--- Task instructions ---
In the records below, find every line that contains "Lattice" and list it.

--- Entries supplied ---

Lattice="6.6009 7.7409 0.0435 6.6596 -7.7911 -0.0074 6.6047 -0.0556 -9.314" pbc="T T T"
Ga 13.206 -3.926 -8.986
Ga 6.594 -0.195 -9.008
Ga 13.211 -0.073 -8.982
Ga 13.194 3.753 -8.979
O 6.827 -0.665 -7.111
As 9.908 -5.818 -6.992
N 13.26 -3.707 -6.974
As 9.984 -2.042 -6.972
N 13.287 -0.014 -6.976
N 13.226 3.732 -6.976
As 9.852 1.856 -6.936
As 9.926 5.785 -6.919
Ga 12.413 -1.816 -6.399
Ga 12.365 1.854 -6.389
Ga 12.391 5.513 -6.397
Ga 8.523 -3.935 -6.277
Ga 8.602 -0.18 -6.282
Ga 8.547 3.869 -6.272
Ga 12.117 -5.095 -6.236
Ga 15.202 -0.057 -6.225
As 5.574 -1.966 -4.03
As 12.174 -1.974 -3.974
As 12.166 1.887 -3.96
As 5.542 1.957 -3.96
P 8.776 -3.943 -3.856
P 8.769 -0.066 -3.877
P 8.772 3.843 -3.883
P 15.384 -0.055 -3.832
Ga 4.376 -0.031 -3.2
Ga 11.013 -3.904 -3.093
Ga 11.016 -0.046 -3.11
Ga 7.759 1.902 -3.061
Ga 11.017 3.843 -3.139
Ga 7.726 -5.873 -2.987
Ga 7.741 -1.995 -3.033
Ga 7.713 5.762 -3.045
P 4.488 -3.889 -0.795
P 4.474 -0.01 -0.791
P 11.1 -0.054 -0.709
P 4.437 3.862 -0.708
As 7.689 -1.962 -0.627
As 7.693 1.893 -0.644
As 7.684 5.725 -0.65
As 7.663 -5.885 -0.541
Ga 3.377 -1.956 -0.056
Ga 9.985 -1.985 0
Ga 3.337 1.905 -0.014
Ga 10.003 1.915 -0.03

O substituting for N in Ga6NP2As3 (Pm), 1 in 4, relaxed in PBEsol:
48
Lattice="6.591 7.7307 0.0452 6.6463 -7.778 -0.0029 6.5889 -0.0525 -9.2921" pbc="T T T"
Ga 13.175 -3.913 -8.958
Ga 6.577 -0.192 -8.981
Ga 13.182 -0.07 -8.958
Ga 13.167 3.748 -8.954
O 6.807 -0.657 -7.085
As 9.882 -5.805 -6.971
N 13.234 -3.683 -6.952
N 13.258 -0.005 -6.955
N 13.196 3.721 -6.955
As 9.969 -2.042 -6.945
As 9.837 1.857 -6.912
As 9.909 5.78 -6.894
Ga 12.397 -1.805 -6.385
Ga 12.346 1.851 -6.378
Ga 12.37 5.501 -6.381
Ga 8.496 -3.927 -6.258
Ga 8.582 -0.177 -6.267
Ga 8.526 3.867 -6.261
Ga 12.075 -5.05 -6.204
Ga 15.167 -0.053 -6.204
As 5.563 -1.963 -4.021
As 12.15 -1.969 -3.965
As 12.144 1.886 -3.952
P 8.756 -0.066 -3.868
As 5.534 1.948 -3.949
P 8.757 3.838 -3.878
P 8.755 -3.939 -3.846
P 15.348 -0.051 -3.816
Ga 4.359 -0.034 -3.194
Ga 10.989 -3.898 -3.086
Ga 10.995 -0.043 -3.099
Ga 7.753 1.899 -3.054
Ga 10.996 3.839 -3.132
Ga 7.707 -5.862 -2.967
Ga 7.728 -1.99 -3.023
Ga 7.699 5.751 -3.037
P 4.483 -3.88 -0.794
P 4.469 -0.009 -0.791
P 11.086 -0.05 -0.705
P 4.432 3.858 -0.709
As 7.676 -1.957 -0.622
As 7.68 1.889 -0.641
As 7.671 5.715 -0.645
As 7.647 -5.874 -0.526
Ga 3.374 -1.952 -0.053
Ga 9.972 -1.978 0.006
Ga 3.337 1.902 -0.014
Ga 9.991 1.915 -0.031

O substituting for N in Ga6NP2As3 (Pm), 1 in 4, relaxed in r2SCAN+rVV10:
48
Lattice="6.5786 7.7157 0.0444 6.6333 -7.7624 -0.0022 6.5763 -0.0513 -9.2797" pbc="T T T"
Ga 6.558 -0.184 -8.966
Ga 13.151 -3.904 -8.949
Ga 13.156 -0.065 -8.945
Ga 13.14 3.747 -8.942
O 6.791 -0.653 -7.074
As 9.871 -5.797 -6.963
N 13.209 -3.684 -6.944
As 9.943 -2.03 -6.941
N 13.233 -0.004 -6.944
As 9.817 1.855 -6.905
N 13.172 3.72 -6.945
As 9.888 5.771 -6.892
Ga 12.367 -1.807 -6.374
Ga 12.321 1.852 -6.365
Ga 12.34 5.497 -6.37
Ga 8.489 -3.92 -6.25
Ga 8.562 -0.171 -6.254
Ga 12.084 -5.094 -6.222
Ga 15.142 -0.049 -6.196
Ga 8.513 3.861 -6.249
As 5.553 -1.959 -4.014
As 12.128 -1.965 -3.958
As 5.524 1.947 -3.952
P 8.736 -0.063 -3.859
As 12.122 1.884 -3.944
P 8.739 3.833 -3.868
P 8.743 -3.929 -3.839
P 15.325 -0.05 -3.81
Ga 4.359 -0.03 -3.19
Ga 10.973 -3.89 -3.082
Ga 10.976 -0.043 -3.098
Ga 10.976 3.833 -3.127
Ga 7.695 -5.85 -2.966
Ga 7.713 -1.986 -3.017
Ga 7.73 1.897 -3.046
Ga 7.684 5.744 -3.029
P 4.47 -3.873 -0.791
P 4.458 -0.008 -0.789
P 11.059 -0.049 -0.706
P 4.423 3.85 -0.708
As 7.659 -1.951 -0.62
As 7.662 1.89 -0.639
As 7.652 5.712 -0.64
As 7.632 -5.861 -0.528
Ga 3.362 -1.947 -0.053
Ga 9.948 -1.975 0.003
Ga 3.327 1.9 -0.013
Ga 9.965 1.911 -0.029

O substituting for N in Ga6NP2As3 (Pm), 1 in 4, relaxed in HSE06:
48
Lattice="6.6094 7.7579 0.0328 6.6772 -7.8158 -0.0189 6.6335 -0.0599 -9.3376" pbc="T T T"
Ga 13.25 -3.942 -9.013
Ga 6.627 -0.195 -9.031
Ga 13.253 -0.077 -9.009
Ga 13.235 3.76 -9.006
O 6.86 -0.672 -7.136
As 9.937 -5.84 -7.013
N 13.301 -3.726 -7.005
As 10.018 -2.053 -6.994
N 13.325 -0.027 -7.006
As 9.877 1.858 -6.957
N 13.267 3.744 -7.005
As 9.948 5.791 -6.941
Ga 12.466 -1.84 -6.436
Ga 12.406 1.847 -6.431
Ga 12.43 5.521 -6.435
Ga 12.195 -5.166 -6.29
Ga 8.553 -3.953 -6.302
Ga 8.629 -0.186 -6.306
Ga 15.237 -0.072 -6.261
Ga 8.563 3.872 -6.292
As 5.586 -1.974 -4.048
As 12.203 -1.985 -4.003
As 12.194 1.886 -3.991
As 5.55 1.965 -3.97
P 8.796 -3.954 -3.879
P 8.786 -0.069 -3.897
P 15.42 -0.063 -3.864
P 8.791 3.848 -3.9
Ga 4.389 -0.032 -3.21
Ga 11.042 3.845 -3.162
Ga 11.039 -3.917 -3.118
Ga 11.042 -0.052 -3.136
Ga 7.772 1.903 -3.076
Ga 7.729 5.774 -3.062
Ga 7.751 -5.893 -3.007
Ga 7.757 -2.004 -3.049
P 4.502 -3.901 -0.8
P 4.484 -0.009 -0.796
P 11.122 -0.058 -0.729
As 7.706 1.898 -0.652
P 4.442 3.875 -0.716
As 7.697 5.739 -0.66
As 7.681 -5.898 -0.557
As 7.701 -1.967 -0.637
Ga 3.388 -1.962 -0.059
Ga 10.003 -1.994 -0.015
Ga 3.343 1.911 -0.019
Ga 10.023 1.914 -0.043

S substituting for N in Ga6NP2As3 (Pm), 1 in 4, relaxed in r2SCAN:
48
Lattice="6.6657 7.7485 0.0214 6.6657 -7.7485 0.0214 6.6355 0 -9.3807" pbc="T T T"
Ga 19.935 0 -9.313
Ga 13.262 -3.844 -9.039
Ga 13.278 0 -9.031
Ga 13.262 3.844 -9.039
N 13.317 -3.762 -7.022
As 10.025 -1.983 -7.022
As 16.597 -1.961 -6.984
S 6.612 0 -6.994
N 13.349 0 -7.024
As 10.025 1.983 -7.022
As 16.597 1.961 -6.984
N 13.317 3.762 -7.022
Ga 12.476 -1.861 -6.439
Ga 12.476 1.861 -6.439
Ga 12.287 -5.356 -6.345
Ga 8.571 -3.879 -6.323
Ga 15.261 0 -6.267
Ga 8.571 3.879 -6.323
Ga 12.287 5.356 -6.345
Ga 8.913 0 -6.213
As 5.573 -1.972 -3.985
As 12.254 -1.931 -4
As 12.254 1.931 -4
As 5.573 1.972 -3.985
P 8.84 -3.863 -3.917
P 15.485 0 -3.868
P 8.84 3.863 -3.917
P 8.85 0 -3.85
Ga 4.401 0 -3.21
Ga 7.788 -5.787 -3.077
Ga 11.077 -3.849 -3.115
Ga 7.784 -1.952 -3.061
Ga 11.094 0 -3.14
Ga 7.784 1.952 -3.061
Ga 11.077 3.849 -3.115
Ga 7.788 5.787 -3.077
P 4.518 0 -0.794
P 11.111 0 -0.769
As 7.747 -5.758 -0.659
P 4.486 -3.876 -0.748
P 4.486 3.876 -0.748
As 7.747 5.758 -0.659
As 7.727 -1.928 -0.635
As 7.727 1.928 -0.635
Ga 10.033 -1.95 -0.002
Ga 3.388 -1.914 -0.043
Ga 3.388 1.914 -0.043
Ga 10.033 1.95 -0.002

S substituting for N in Ga6NP2As3 (Pm), 1 in 4, relaxed in PBEsol:
48
Lattice="6.6519 7.7334 0.0251 6.6519 -7.7334 0.0251 6.6165 0 -9.3588" pbc="T T T"
Ga 19.886 0 -9.276
Ga 13.226 -3.834 -9.01
Ga 13.244 0 -9.003
Ga 13.226 3.834 -9.01
N 13.284 -3.747 -6.999
As 10.005 -1.985 -6.999
As 16.559 -1.954 -6.958
S 6.582 0 -6.966
N 13.315 0 -7
As 10.005 1.985 -6.999
As 16.559 1.954 -6.958
N 13.284 3.747 -6.999
Ga 12.453 -1.857 -6.424
Ga 12.453 1.857 -6.424
Ga 12.263 -5.349 -6.329
Ga 8.545 -3.875 -6.308
Ga 8.545 3.875 -6.308
Ga 12.263 5.349 -6.329
Ga 8.885 0 -6.2
Ga 15.22 0 -6.243
As 5.562 -1.966 -3.976
As 12.227 -1.928 -3.99
As 12.227 1.928 -3.99
As 5.562 1.966 -3.976
P 8.82 -3.857 -3.908
P 15.446 0 -3.851
P 8.82 3.857 -3.908
P 8.829 0 -3.839
Ga 4.386 0 -3.203
Ga 7.769 -5.774 -3.062
Ga 11.051 -3.841 -3.105
Ga 7.769 -1.949 -3.051
Ga 11.068 0 -3.13
Ga 7.769 1.949 -3.051
Ga 11.051 3.841 -3.105
Ga 7.769 5.774 -3.062
P 4.514 0 -0.794
P 11.088 0 -0.764
P 4.479 -3.868 -0.747
P 4.479 3.868 -0.747
As 7.729 -5.744 -0.648
As 7.709 -1.924 -0.63
As 7.709 1.924 -0.63
As 7.729 5.744 -0.648
Ga 3.384 -1.908 -0.042
Ga 10.015 -1.946 0.002
Ga 3.384 1.908 -0.042
Ga 10.015 1.946 0.002

S substituting for N in Ga6NP2As3 (Pm), 1 in 4, relaxed in r2SCAN+rVV10:
48
Lattice="6.6427 7.7228 0.0231 6.6427 -7.7228 0.0231 6.6101 0 -9.3476" pbc="T T T"
Ga 19.862 0 -9.273
Ga 13.212 -3.83 -9.003
Ga 13.228 0 -8.997
Ga 13.212 3.83 -9.003
N 13.269 -3.743 -6.994
As 9.991 -1.978 -6.994
As 16.539 -1.952 -6.954
S 6.58 0 -6.963
N 13.298 0 -6.995
As 9.991 1.978 -6.994
As 16.539 1.952 -6.954
N 13.269 3.743 -6.994
Ga 12.434 -1.854 -6.417
Ga 12.434 1.854 -6.417
Ga 12.246 -5.339 -6.324
Ga 8.539 -3.868 -6.3
Ga 8.539 3.868 -6.3
Ga 12.246 5.339 -6.324
Ga 8.878 0 -6.191
Ga 15.205 0 -6.24
As 5.554 -1.965 -3.973
As 12.212 -1.925 -3.987
As 12.212 1.925 -3.987
As 5.554 1.965 -3.973
P 8.809 -3.85 -3.902
P 8.809 3.85 -3.902
P 8.818 0 -3.834
P 15.429 0 -3.849
Ga 4.385 0 -3.202
Ga 7.759 -5.767 -3.061
Ga 11.038 -3.836 -3.104
Ga 11.056 0 -3.129
Ga 11.038 3.836 -3.104
Ga 7.759 5.767 -3.061
Ga 7.756 -1.946 -3.047
Ga 7.756 1.946 -3.047
P 4.504 0 -0.793
P 11.072 0 -0.765
As 7.718 -5.738 -0.651
P 4.471 -3.863 -0.747
P 4.471 3.863 -0.747
As 7.718 5.738 -0.651
As 7.699 -1.921 -0.63
As 7.699 1.921 -0.63
Ga 3.377 -1.907 -0.042
Ga 9.998 -1.943 0.001
Ga 3.377 1.907 -0.042
Ga 9.998 1.943 0.001

S substituting for N in Ga6NP2As3 (Pm), 1 in 4, relaxed in HSE06:
48
Lattice="6.6773 7.7768 0.0097 6.6773 -7.7768 0.0097 6.6636 0 -9.3977" pbc="T T T"
Ga 19.989 0 -9.348
Ga 13.301 -3.858 -9.061
Ga 13.324 0 -9.054
Ga 13.301 3.858 -9.061
N 13.352 -3.778 -7.049
As 10.057 -1.991 -7.036
As 16.632 -1.975 -7.013
S 6.642 0 -7.005
N 13.389 0 -7.05
As 10.057 1.991 -7.036
As 16.632 1.975 -7.013
N 13.352 3.778 -7.049
Ga 12.527 -1.875 -6.477
Ga 12.527 1.875 -6.477
Ga 12.336 -5.389 -6.386
Ga 12.336 5.389 -6.386
Ga 8.591 -3.89 -6.343
Ga 15.297 0 -6.301
Ga 8.591 3.89 -6.343
Ga 8.942 0 -6.231
As 5.583 -1.981 -4.002
As 12.278 -1.937 -4.028
As 12.278 1.937 -4.028
As 5.583 1.981 -4.002
P 8.857 -3.876 -3.934
P 8.868 0 -3.865
P 15.511 0 -3.897
P 8.857 3.876 -3.934
Ga 4.414 0 -3.224
Ga 11.119 0 -3.16
Ga 7.803 -5.806 -3.091
Ga 11.101 -3.862 -3.139
Ga 7.799 -1.959 -3.078
Ga 7.799 1.959 -3.078
Ga 11.101 3.862 -3.139
Ga 7.803 5.806 -3.091
P 4.495 -3.889 -0.755
P 4.524 0 -0.802
P 11.13 0 -0.784
P 4.495 3.889 -0.755
As 7.759 -5.778 -0.668
As 7.759 5.778 -0.668
As 7.738 -1.936 -0.646
As 7.738 1.936 -0.646
Ga 10.052 -1.959 -0.018
Ga 3.394 -1.92 -0.045
Ga 3.394 1.92 -0.045
Ga 10.052 1.959 -0.018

--- Result of this task ---
Lattice="6.6009 7.7409 0.0435 6.6596 -7.7911 -0.0074 6.6047 -0.0556 -9.314" pbc="T T T"
Lattice="6.591 7.7307 0.0452 6.6463 -7.778 -0.0029 6.5889 -0.0525 -9.2921" pbc="T T T"
Lattice="6.5786 7.7157 0.0444 6.6333 -7.7624 -0.0022 6.5763 -0.0513 -9.2797" pbc="T T T"
Lattice="6.6094 7.7579 0.0328 6.6772 -7.8158 -0.0189 6.6335 -0.0599 -9.3376" pbc="T T T"
Lattice="6.6657 7.7485 0.0214 6.6657 -7.7485 0.0214 6.6355 0 -9.3807" pbc="T T T"
Lattice="6.6519 7.7334 0.0251 6.6519 -7.7334 0.0251 6.6165 0 -9.3588" pbc="T T T"
Lattice="6.6427 7.7228 0.0231 6.6427 -7.7228 0.0231 6.6101 0 -9.3476" pbc="T T T"
Lattice="6.6773 7.7768 0.0097 6.6773 -7.7768 0.0097 6.6636 0 -9.3977" pbc="T T T"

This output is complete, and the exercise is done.